There are many git tools, and styles of working. These instructions focus on the git command line. There are other ways to accomplish the same workflow, including more GitHub GUI-centered, or the gh GitHub command-line tool.

Terminology

Fork: On GitHub, fork means making a copy of a repo into your own account so that you have write permissions to push commits and branches to it. This is different than the broader open source term of forking a project because of a disagreement. We are talking about the gentle GitHub term, not the aggressive governance term.

Upstream: the repo you are ultimately contributing to.

Remote: a server copy of a repo. A local repo on your machine can have a number of different remotes, and pull from them separately. Each remote has a name and a URL. The default remote is called “origin”. You can see your remotes names and URLs with git remote -v.

The Ideal State

You will have a local repo with two remotes: “origin” will point to your fork in your account, and “upstream” will point to the repo in the openedx org. The normal flow will be:

  1. Pull from the upstream’s master branch into your fork’s master branch to get the latest code.

  2. Make a feature branch in your repo from your repo’s master branch. Don’t work directly

  3. Make your changes, and commit them.

  4. Push your branch to your fork (origin).

  5. Make a pull request against upstream.

  6. Once the review is complete, the owning team will approve and merge the pull request.

Creating a fork

Creating a fork is easy:

  • Visit the repo on GitHub.

  • In the upper-right corner is a Fork button. Click it.:

  • On the next screen, you will be asked where to fork it, called the Owner.
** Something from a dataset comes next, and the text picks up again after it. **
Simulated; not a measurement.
{"formula": "Sr3Ga2O6", "space_group": "I4/mmm", "property": "band gap under pressure", "method": {"name": "r²SCAN, from cells of slightly less and more volume with the shape and atoms relaxed, at 0 K", "program": "dft", "known_error": "In our tests of r²SCAN on nine mostly stiff crystals without moments, the gap's dE/d ln V was on average 1.0 eV from the measured one and its dE/dP 7 meV per GPa, though a soft crystal's error per GPa can be many times that."}, "notes": ["The remaining notes are on the crystal's structure and ground state.", "The gap in r²SCAN is typically 20 to 30% too narrow, by our tests."], "structure": {"cell": {"a": 3.851, "c": 20.17}, "sites": [["Sr", "2a", 0, 0, 0], ["Sr", "4e", 0, 0, 0.1817], ["Ga", "4e", 0, 0, 0.3961], ["O", "4e", 0, 0, 0.3037], ["O", "8g", 0, 0.5, 0.0845]], "relaxed_in": "r²SCAN", "starting_structure": "a calculated one from the Open Quantum Materials Database"}, "values": {"gap_slope_with_pressure_meV_per_GPa": 37.9, "gap_slope_with_log_volume_eV": -4.76, "least_direct_gap_slope_with_log_volume_eV": -5.03, "hydrostatic_bulk_modulus_GPa": 126}, "ground_state": {"method": "r²SCAN", "program": "dft", "energy_above_hull_meV_per_atom": 16, "band_gap_eV": 1.78, "magnetic_order": "none"}, "notes_on_the_results": {"notes": ["With 2% less and more volume (steps of 0.02 in ln V), and the shape and atoms relaxed, the pressure changes by +2.63 and −2.40 GPa, which is a bulk modulus of 126 GPa. Each 1% of volume changes a by 0.31% and c by 0.38%.", "The r²SCAN gap changes by +96 meV when squeezed and by −94 meV when stretched, so dE/d ln V is −4.76 eV and dE/dP is 37.9 meV per GPa.", "The least direct gap changes by +101 meV when squeezed and by −100 meV when stretched, so its dE/d ln V is −5.03 eV and its dE/dP is 40.0 meV per GPa."]}, "run_times": {"this_property": ["r²SCAN relaxation in a fixed cell, 5 runs (11 atoms, 256 k-points): from 8 s (4 steps) to 21 s (6 steps) on 16 vCPUs (AMD EPYC), summing to 60 s.", "r²SCAN single point with band energies, 3 runs (11 atoms, 72 k-points, bands at 29 k-points): 8 s each on 4 vCPUs (Intel Xeon), summing to 24 s.", "Together these used 18 vCPU-minutes."]}}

Choose your own personal account (the default choice):

    • edx will be listed in the drop-down, with “insufficient permission”

    • DO NOT FORK INTO edx EVEN IF YOU CAN. Use your personal account.

Getting the fork locally

How you get the fork locally depends on whether you already have a local repo copy that you want to keep. If you have a local copy but don’t need it, you can delete the repo directory and use “I don’t have a local copy.”
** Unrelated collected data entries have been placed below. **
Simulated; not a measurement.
{"formula": "GeSCl", "space_group": "Cm", "property": "orbital make-up of the electronic states", "method": {"name": "r²SCAN+rVV10, with Löwdin's projections of the states", "program": "our DFT code", "known_error": "In our tests on 61 crystals, our DFT code and VASP agreed within 0.05 eV on a centre and 1 point on a share nine times in ten, but another choice of orbitals often changes a share by 10 to 60% of itself, and typically moves a centre by 0.1 eV, or by 0.3 for an early metal's d and 0.7 for a metal's p."}, "notes": ["Our DFT code projects the states on free atoms' orbitals, made orthogonal by Löwdin's method, and our own script averages over energy, so counts and shares are approximate.", "A shell's centre is the mean energy of the middle 80% of its filled states, over all its element's atoms, and its marks are the means around their 10% and 90% points. Its count includes its share of the bonds, so a formally empty shell has one too.", "Energies are from the valence-band top, and states are counted down to −17 eV. A shell may have gaps between its marks, so its centre is a mean and needn't be a level. Weight in a distant band can pull a mark far out, and the centre too.", "The shares of the highest filled and the lowest empty state are means over any states that are degenerate with them. Those within 0.3 eV can differ, since a flatter band nearby can outweigh that state.", "The rest of the states lies in shells that aren't named, such as most elements' outer s, or in no orbital, as between the atoms.", "The remaining notes are on the crystal's structure and ground state.", "The gap in r²SCAN+rVV10 is typically 20 to 30% too narrow, by our tests."], "values": {"filled_shells": {"Ge 4s": {"electrons_per_atom": 1.5, "centre_eV": -7.83, "lower_mark_eV": -15.1, "upper_mark_eV": -0.9}, "Ge 4p": {"electrons_per_atom": 2.0, "centre_eV": null, "lower_mark_eV": null, "upper_mark_eV": -1.4}, "S 3p": {"electrons_per_atom": 4.4, "centre_eV": -2.98, "lower_mark_eV": -6.6, "upper_mark_eV": -1.0}, "Cl 3p": {"electrons_per_atom": 5.3, "centre_eV": -2.72, "lower_mark_eV": -5.4, "upper_mark_eV": -1.3}}, "shares_within_0.3_eV_of_the_valence_band_top_percent": {"S 3p": 44, "Ge 4s": 21, "Cl 3p": 16, "Ge 4p": 16, "the rest": 3}, "shares_within_0.3_eV_of_the_conduction_band_bottom_percent": {"S 3p": 30, "Ge 4s": 29, "Ge 4p": 18, "Cl 3p": 5, "the rest": 19}, "shares_of_the_highest_filled_state_percent": {"S 3p": 48, "Ge 4s": 19, "Ge 4p": 15, "Cl 3p": 15, "the rest": 3}, "shares_of_the_lowest_empty_state_percent": {"S 3p": 32, "Ge 4s": 28, "Ge 4p": 17, "Cl 3p": 4, "the rest": 18}}, "structure": {"cell": {"a": 12.937, "b": 3.519, "c": 7.007, "beta": 95.69}, "sites": [["Ge", "2a", 0, 0, 0], ["Ge", "2a", 0.2806, 0, 0.788], ["S", "2a", 0.372, 0, 0.0734], ["S", "2a", 0.6733, 0, 0.7512], ["Cl", "2a", 0.0791, 0, 0.2943], ["Cl", "2a", 0.3871, 0, 0.5725]], "relaxed_in": "r²SCAN+rVV10", "starting_structure": "a calculated one from the Alexandria database"}, "ground_state": {"method": "r²SCAN+rVV10", "program": "our DFT code", "energy_above_hull_meV_per_atom": 48, "magnetic_order": "none"}, "notes_on_the_results": {"notes": ["Part of Ge 4p lies far down, among the s bands, which pull its lower mark down to −14.2 eV, and can pull its centre too, which comes out at −5.73 eV, so neither is given as a value."]}, "run_times": {"this_property": ["Our DFT code, r²SCAN+rVV10 single point with density of states (6 atoms, 256 k-points, 2,048-point k-mesh for the density of states): 52 s on 16 vCPUs (Intel Xeon)."]}}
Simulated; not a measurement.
{"formula": "NiIr2Zn", "space_group": "Cm", "property": "electric field gradients and quadrupole couplings", "method": {"name": "r²SCAN", "program": "our DFT code", "known_error": "In our tests on 74 crystals, 83 quadrupole couplings of various elements lay typically 10% from the measured ones, and within 25% four times in five, though small ones can be far off."}, "notes": ["The gradients are for atoms at rest. Vzz is the tensor's principal value of largest size. A coupling is the size of eQVzz/h, for the isotope's tabulated quadrupole moment Q (Stone, IAEA, INDC(NDS)-0833, 2021). A site's number counts its element's sites in the structure's order. The gradients are calculated with harder PAW data than usual, which can change the gradients at elements other than Ir by about a tenth.", "Spin–orbit coupling is left out, which can move the gradients at and beside Ir. In our tests it moved some heavy elements' by next to nothing, and Bi's in Bi₂Se₃ by over half."], "caution": "Some of these results are doubtful; see the notes after them.", "structure": {"cell": {"a": 8.796, "b": 2.724, "c": 4.471, "beta": 100.41}, "sites": [["Ni", "2a", 0, 0, 0], ["Ir", "2a", 0.2534, 0, 0.7219], ["Ir", "2a", 0.5068, 0, 0.5096], ["Zn", "2a", 0.7511, 0, 0.2146]], "relaxed_in": "r²SCAN", "starting_structure": "a calculated one from the Alexandria database"}, "values": {"sites": {"Ni": {"Vzz_1e21_V_per_m2": -1.95, "asymmetry": 0.59, "isotope": "61Ni", "quadrupole_coupling_size_MHz": 7.65, "highest_NQR_line_MHz": 4.04}, "Zn": {"Vzz_1e21_V_per_m2": -4.11, "asymmetry": 0.37, "isotope": "67Zn", "quadrupole_coupling_size_MHz": 12.1, "highest_NQR_line_MHz": 3.55}}}, "ground_state": {"method": "r²SCAN", "program": "our DFT code", "energy_above_hull_meV_per_atom": 44, "magnetic_order": "none"}, "notes_on_the_results": {"notes": ["By Löwdin's projections, Ir1's d orbitals hold 8.12 electrons, and dxy + dx²−y² − (dxz + dyz)/2 − dz² is +0.33, with z along the axis of Vzz; Ir2's d orbitals hold 8.03 electrons, and dxy + dx²−y² − (dxz + dyz)/2 − dz² is +0.06, with z along the axis of Vzz. These counts move charge from anions to cations, so they compare only between sites with like neighbours, and to about 0.03 electron. A positive imbalance makes Vzz more positive, but uneven p orbitals, which aren't counted, often outweigh it.", "The gradient at Ni, Ir1 and Ir2 is less sure than the known error says. In our repeats of gradients over 0.3 × 10²¹ V/m² that passed our other checks, our DFT code's and VASP's sizes differed by over a quarter at 17 of 48 sites of Ni and 12 of 44 of Ir, against 4% of all others.", "At Ni and Zn, a coarser mesh of k-points may change the gradient by up to a quarter, or by 0.04 × 10²¹ V/m² where it is small."]}, "run_times": {"this_property": ["Our DFT code, r²SCAN single point with electric field gradients, 2 runs (4 atoms, 800 eV cutoff): 4.0 min (7,776 k-points) and 4.7 min (20,000 k-points) on 16 vCPUs.", "Our DFT code, r²SCAN single point (4 atoms, 4,320 k-points): 16 s on 16 vCPUs (AMD EPYC).", "Together these used 2.4 vCPU-hours."]}}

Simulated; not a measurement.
{"formula": "Ti2MnIr2AuGa2", "space_group": "Pmm2", "property": "altermagnetism and spin splitting", "method": {"name": "r²SCAN", "program": "dft", "known_error": "Its classing of a given order agreed with a second analysis for all 137 antiferromagnets in our tests, so it is as sure as the calculated order and structure."}, "notes": ["The values leave out spin–orbit coupling.", "The remaining notes are on the crystal's structure and ground state.", "r²SCAN can give a metal moments that are too large, or that the real one lacks, and can choose the wrong order."], "structure": {"cell": {"a": 3.867, "b": 4.108, "c": 7.446}, "sites": [["Ti", "1a", 0, 0, 0], ["Ti", "1d", 0.5, 0.5, 0.492], ["Mn", "1b", 0, 0.5, 0.2498], ["Ir", "1b", 0, 0.5, 0.7698], ["Ir", "1c", 0.5, 0, 0.2302], ["Au", "1c", 0.5, 0, 0.7313], ["Ga", "1a", 0, 0, 0.4746], ["Ga", "1d", 0.5, 0.5, 0.0088]], "relaxed_in": "r²SCAN", "starting_structure": "a calculated one from the Open Quantum Materials Database"}, "values": {"is_altermagnet": false, "largest_spin_moment_within_a_sphere_μB": 3.15}, "ground_state": {"method": "r²SCAN", "program": "dft", "energy_above_hull_meV_per_atom": 150, "magnetic_order": "antiferromagnetic"}, "notes_on_the_results": {"notes": ["In the calculated order, spins are parallel out to 3.87 Å, and opposed in all of the Mn–Mn pairs at 4.11 Å and in all at 5.64 Å. The real crystal's pattern can be another.", "It isn't an altermagnet, since a translation takes one spin's atoms to the other's, which makes the two spins' bands the same at every k-point. None of the orders that were searched is one.", "The remaining notes are on the crystal's structure and ground state.", "The crystal's relaxation began in space group P-4m2 with 8 atoms in the primitive cell, and didn't keep that symmetry."]}}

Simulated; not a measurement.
{"formula": "MgCuAgAu", "space_group": "F-43m", "property": "Mössbauer parameters", "of": {"nucleus": "197Au"}, "method": {"name": "r²SCAN", "program": "dft", "known_error": "In our tests on ten salts, and no alloy, its splittings missed the measured ones by 0.4 mm/s on average, and by as much where they were small."}, "notes": ["The parameters are for atoms at rest. They are calculated with harder PAW data than usual. Velocities are for the γ ray of 77.3 keV.", "The line was fitted to shifts from −1.47 to +2.45 mm/s, so one outside that range may be further off.", "The values leave out spin–orbit coupling."], "values": {"sites": {"Au": {"isomer_shift_mm_per_s": null, "quadrupole_splitting_mm_per_s": 0}}}, "structure": {"cell": {"a": 6.323}, "sites": [["Mg", "4a", 0, 0, 0], ["Cu", "4b", 0.5, 0.5, 0.5], ["Ag", "4c", 0.25, 0.25, 0.25], ["Au", "4d", 0.75, 0.75, 0.75]], "relaxed_in": "r²SCAN", "starting_structure": "a calculated one from the Alexandria database"}, "ground_state": {"method": "r²SCAN", "program": "dft", "energy_above_hull_meV_per_atom": 91, "magnetic_order": "none"}, "notes_on_the_results": {"notes": ["At Au the isomer shift comes out as +3.63 mm/s.", "By Löwdin's projections, Au's d orbitals hold 9.80 electrons. These counts move charge from anions to cations, so they compare only between sites with like neighbours, and to about 0.03 electron.", "The isomer shift is against a source in Pt, from the density at the nucleus by a straight line that is fitted to the measured shifts of 12 sites. It misses those by nearly a fifth of their range, so the shift isn't given as a value."]}, "run_times": {"this_property": ["r²SCAN single point with electric field gradients, 2 runs (4 atoms, 800 eV cutoff): 24 s (18×18×18 k-mesh) and 57 s (25×25×25 k-mesh) on 4 vCPUs (AMD EPYC).", "r²SCAN single point (4 atoms, 15×15×15 k-mesh): 13 s on 4 vCPUs (AMD EPYC).", "Together these used 6.3 vCPU-minutes."]}}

A. I don’t have a local copy

  1. Clone the repo locally: git clone https://github.com/USER/REPO.git

  2. Add a new remote for upstream: git remote add upstream https://github.com/openedx/REPO.git

B. I have a local copy I want to keep

  1. Rename the existing remote:

    1. Use git remote -v to check that the openedx repo is named “origin”
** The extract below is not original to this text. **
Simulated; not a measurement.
{"formula": "C4H12AgCsN2O8S4", "space_group": "C2/c", "property": "effective masses", "method": {"name": "r²SCAN+rVV10 without spin–orbit coupling or phonons, as the bare bands' conductivity masses, averaged over each edge's carriers at 300 K", "program": "The DFT code and BoltzTraP2 26.3.1", "known_error": "We have no test on bands as narrow as its holes', whose masses depend strongly on the functional, and whose real carriers often hop as small polarons, while in our tests the electrons' masses of 12 semiconductors were 8% off HSE06's."}, "notes": ["The layers lie in the bc plane.", "A carrier's mass is the harmonic mean over directions.", "The distance to the next band is the least at one k-point, among the states within 0.1 eV of the edge.", "A density-of-states mass gives the effective density of states at 300 K, and can lie under the conductivity mass where a band isn't parabolic.", "Values are capped at 50 mₑ. A heavier mass is only rough, and the interpolation's noise can make it far too light.", "Coordinates of k are in the reciprocal axes of the conventional cell.", "The remaining notes are on the crystal's structure and ground state.", "r²SCAN+rVV10 puts Cu's and Ag's filled d levels too high, so such a compound's gap is typically 0.6 to 1.1 eV too narrow, and can close."], "values": {"electron_mass_mₑ": 0.92, "electron_masses_by_direction_mₑ": {"along b": 0.78, "along c": 0.91, "normal to the bc plane": 1.1}, "electron_mass_within_layers_mₑ": 0.84, "electron_density_of_states_mass_mₑ": 0.88, "effective_density_of_conduction_states_at_300_K_per_cm3": 2.1e+19, "conduction_bottom_at": "Γ", "distance_to_the_next_conduction_band_eV": 0.18, "hole_mass_mₑ": 20, "hole_masses_by_direction_mₑ": {"along b": 8.0, "along a": 47, "normal to the ab plane": "over 50"}, "hole_mass_within_layers_mₑ": 15, "hole_density_of_states_mass_mₑ": 12, "effective_density_of_valence_states_at_300_K_per_cm3": 1.1e+21, "valence_top_at": "zone-boundary point k = (0.5, 0.5, 0)", "distance_to_the_next_valence_band_eV": 0.0}, "structure": {"cell": {"a": 19.081, "b": 5.397, "c": 16.144, "beta": 117.83}, "sites": [["Cs", "4e", 0, 0.1505, 0.25], ["Ag", "4a", 0, 0, 0], ["C", "8f", 0.1647, 0.42, 1.0009], ["C", "8f", 0.1783, 0.2385, 0.7579], ["O", "8f", 0.0284, 0.3428, 0.6669], ["O", "8f", 0.1229, 0.3454, 0.1679], ["O", "8f", 0.1284, 0.121, 0.4506], ["O", "8f", 0.2363, 0.206, 0.6097], ["N", "8f", 0.0908, 0.2671, 0.5671], ["H", "8f", 0.1066, 0.3673, 0.9454], ["H", "8f", 0.1646, 0.0412, 0.7515], ["H", "8f", 0.182, 0.2992, 0.0612], ["H", "8f", 0.1802, 0.3173, 0.821], ["H", "8f", 0.2092, 0.4213, 0.9765], ["H", "8f", 0.2342, 0.2705, 0.7569], ["S", "8f", 0.1015, 0.3947, 0.6628], ["S", "8f", 0.1597, 0.2735, 0.5342]], "relaxed_in": "r²SCAN+rVV10", "starting_structure": "a measured one from the Crystallography Open Database"}, "ground_state": {"method": "r²SCAN+rVV10", "program": "dft", "energy_above_hull_meV_per_atom": 248, "magnetic_order": "none"}, "notes_on_the_results": {"notes": ["Holes, whose edge lies at the zone-boundary point k = (0.5, 0.5, 0): 8.04 mₑ along b, 47.2 along a and 760 normal to the ab plane, with a harmonic mean of 20.4. Within the layers the mass runs from 8.04 mₑ along b to 180 along c, with a harmonic mean of 15.4, or 13.9 with the heavier counted as 50. Their density-of-states mass, with all bands and valleys, is 12.3 mₑ. At the edge's own wavevector, the next band lies 0.03 eV lower. Among the states within 0.1 eV of the edge, that vertical distance falls to zero."]}, "run_times": {"this_property": ["r²SCAN+rVV10 single point with band energies, 6 runs (64 atoms, 24 k-points): from 19 s (bands at 26 k-points) to 85 s (bands at 320 k-points) on 16 vCPUs, summing to 5.5 min.", "BoltzTraP2, band interpolation and Boltzmann transport (64 atoms, 6 bands, 367 irreducible k-points): 12 s on 4 vCPUs (AMD EPYC).", "Together these used 90 vCPU-minutes."]}}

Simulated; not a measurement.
{"formula": "Pb3Cd2O8", "space_group": "C2/m", "property": "band gap", "method": {"name": "HSE06, without phonons or spin–orbit coupling, but for the values that name the coupling", "program": "dft", "known_error": "In our tests on 31 oxides and halides of Zn, Cd, Ga, In, Ge, Sn or Sb, HSE06's gap was nearly always narrower than the measured one, by 0.55 eV on average."}, "notes": ["The change that spin–orbit coupling makes to the gap is from HSE06 made self-consistent with it."], "structure": {"cell": {"a": 10.837, "b": 6.551, "c": 5.681, "beta": 103.67}, "sites": [["Pb", "2a", 0, 0, 0], ["Pb", "4h", 0, 0.2567, 0.5], ["Cd", "4i", 0.294, 0, 0.9028], ["O", "4i", 0.1039, 0, 0.3781], ["O", "4i", 0.3945, 0, 0.6101], ["O", "8j", 0.1202, 0.2234, 0.8719]], "relaxed_in": "r²SCAN", "starting_structure": "a calculated one from the Alexandria database"}, "values": {"band_gap_eV": 1.46, "gap_type": "direct", "valence_top_at": "Γ", "conduction_bottom_at": "Γ", "least_direct_gap_eV": 1.46, "band_gap_with_spin_orbit_eV": 1.48, "least_direct_gap_with_spin_orbit_eV": 1.48}, "ground_state": {"method": "r²SCAN", "program": "dft", "energy_above_hull_meV_per_atom": 48, "band_gap_eV": 0.54, "band_gap_with_spin_orbit_eV": 0.56, "magnetic_order": "none"}, "notes_on_the_results": {"notes": ["The coupling changes the ground state's gap by at most a third, and on average narrows its direct gaps by under a third of the least one, so the bands are taken not to be inverted by it."]}, "run_times": {"this_property": ["HSE06 single point with band energies, 2 runs (13 atoms, bands at 3 k-points): 23 s (72 k-points) and 23 s (48 k-points) on 16 vCPUs (Intel Xeon).", "HSE06+SOC single point (13 atoms, 48 k-points): 1.8 min on 16 vCPUs (Intel Xeon).", "Together these used 41 vCPU-minutes."]}}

    2. Rename the remote to “upstream”: git remote rename origin upstream.

  2. Add a new remote for your fork: git remote add origin https://github.com/USER/REPO.git

Keeping your fork up to date

You now have two remote repos (your fork and the openedx core repo) that you might need to get changes from.

  1. Get all the changes locally: git fetch --all.

  2. Switch to master: git switch master.

  3. Merge the changes from upstream: git merge upstream. If everything has been done right, this will be a fast-forward merge, with no explicit merge commit.

  4. Push the changes to your fork to keep it up to date: git push origin master.

Now your master branch is in sync with upstream, both locally and in your fork on GitHub.

Making a pull request

Making a pull request is very similar to the simple one-remote workflow:

  1. Create a branch locally: git switch -c user/feature-name.

  2. Make your changes and commit them.

  3. Push your branch to your fork: git push -u origin @.

  4. Make a pull request on GitHub. The base repository should automatically choose the upstream repo.

  5. Review and work on the pull request as usual. You can push new commits to your branch as usual.

  6. Ask the owning team to approve and merge your pull request.

Once your code has been merged, the steps in “Keeping your fork up to date” will get you ready for the next iteration of work.